Reciva is a portal, or directory, which "...contains 9050 stations (and 21242 on-demand streams) in 266 locations and 60 genres."
In other words, it is a guide to streaming radio spanning the globe.
I came across it in an article in
The Atlantic Monthly called
Radio Free Everywhere (which itself is a tribute to streaming radio).
So with music available from around the globe at our fingertips...from your local college station to broadcasts from Africa and beyond...any suggestions? The more freeform or eccentric the better.
Lemme know. Thanks.

OK, so I had to read this book for work but I am glad I did. I have dug AC/DC for 25 years or more at this point. This book is fairly uncritical in terms of how it deals with the band members and the music, but what it lacks in objectivity is made up for in the access the authors had to the band and the many people around it over the years.

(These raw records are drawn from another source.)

DFT-PBEsol run on Ba3SiO5 (tribarium silicate) [I4/mcm], boron incorporated on the silicon sublattice, 1/8 substitution finished: net spin magnetization integrated over the cell = 1 μ_B, largest atomic spin magnetic moment = 0.082 μ_B
DFT-PBEsol run on C2CaCdO6 [R-3], silver incorporated on the calcium sublattice, 1/4 substitution finished: net spin magnetization integrated over the cell = 1 μ_B, largest atomic spin magnetic moment = 0.369 μ_B
DFT (LDA) run on SiC [P3m1], Cl substituting for C (site 2 of 5), 1 in 20 (remark: doubtful) finished: net spin magnetization integrated over the cell = 0.066 μ_B, largest atomic spin magnetic moment = 0.001 μ_B
DD-RSH-CAM run on TeI4 (tellurium tetraiodide) [P-1], selenium incorporated on the iodine sublattice (1-fold site), 1/24 substitution (remark: doubtful) finished: net spin magnetization integrated over the cell = 1 μ_B
mBJ run on zinc-blende indium arsenide, sodium incorporated on the indium sublattice, 1/16 substitution (remark: doubtful: the moment doesn't fit the electron count, so bands are partly filled on this k-mesh) finished: net spin magnetization integrated over the cell = 0.889 μ_B, largest atomic spin magnetic moment = 0.094 μ_B
DFT-r2SCAN run on AlO6Y3 [R-3], neutral interstitial lithium atom, periodic cell with 40 atoms (remark: doubtful) finished: net spin magnetization integrated over the cell = 0.407 μ_B, largest atomic spin magnetic moment = 0.014 μ_B
DFT-PBEsol run on Rb2ScInBr6 [R-3], neutral Rb vacancy, 30-atom cell finished: net spin magnetization integrated over the cell = 1 μ_B, largest atomic spin magnetic moment = 0.298 μ_B
DFT-PBEsol run on ilmenite cadmium metastannate [R-3], gadolinium incorporated on the cadmium sublattice, 1/8 substitution (remark: doubtful) finished: net spin magnetization integrated over the cell = 6.97 μ_B, largest atomic spin magnetic moment = 6.763 μ_B
PBEsol+U run on wolframite-type magnesium tungstate, copper incorporated on the magnesium sublattice, 25% Cu substitution finished: net spin magnetization integrated over the cell = 1 μ_B, largest atomic spin magnetic moment = 0.712 μ_B
r2SCAN+rVV10 run on CrOF3 (chromium oxide trifluoride) [P4_1], manganese incorporated on the chromium sublattice, 1/8 substitution finished: net spin magnetization integrated over the cell = 9 μ_B, largest atomic spin magnetic moment = 2.052 μ_B
DFT-r2SCAN run on Cu3NbS2Te2 [Cmm2], neutral niobium vacancy defect, periodic cell with 32 atoms (remark: doubtful: the moment doesn't fit the electron count, so bands are partly filled on this k-mesh) finished: net spin magnetization integrated over the cell = 1.148 μ_B, largest atomic spin magnetic moment = 0.164 μ_B
r2SCAN+D4 run on ordered CdSe0.75Te0.25 [P-4m2], bismuth incorporated on the selenium sublattice (site 2 of 2), 1/12 substitution (remark: doubtful) finished: net spin magnetization integrated over the cell = 0.333 μ_B, largest atomic spin magnetic moment = 0.114 μ_B
DFT-PBEsol run on MgAl2O4 (magnesium aluminate) [I4_1/amd], silver incorporated on the aluminum sublattice, 1/8 substitution (remark: doubtful: the moment doesn't fit the electron count, so bands are partly filled on this k-mesh) finished: net spin magnetization integrated over the cell = 1.503 μ_B, largest atomic spin magnetic moment = 0.530 μ_B
mBJ run on In2BP3 [I-4m2], Zn substituting for In, 1 in 10 (remark: doubtful: the moment doesn't fit the electron count, so bands are partly filled on this k-mesh) finished: net spin magnetization integrated over the cell = 0.852 μ_B, largest atomic spin magnetic moment = 0.061 μ_B
r2SCAN+D3(BJ) run on AlInTe4Zn [I-4], hafnium incorporated on the indium sublattice, 1/5 substitution finished: net spin magnetization integrated over the cell = 1 μ_B, largest atomic spin magnetic moment = 0.517 μ_B
DFT-r2SCAN run on Cs2IrF6 [Fm-3m], neutral Cs vacancy, 36-atom cell finished: net spin magnetization integrated over the cell = 5 μ_B, largest atomic spin magnetic moment = 0.717 μ_B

Reading about Bon Scott alone makes you realize that the guy could never have been anything other than a rock god!
488 pages of AC/DC is probably more than the casual fan needs but if you want to appreciate where they fit in along the rock and roll continuum (think Chuck Berry, Rolling Stones, AC/DC and you're on the right track) its worth picking up and spending some time with...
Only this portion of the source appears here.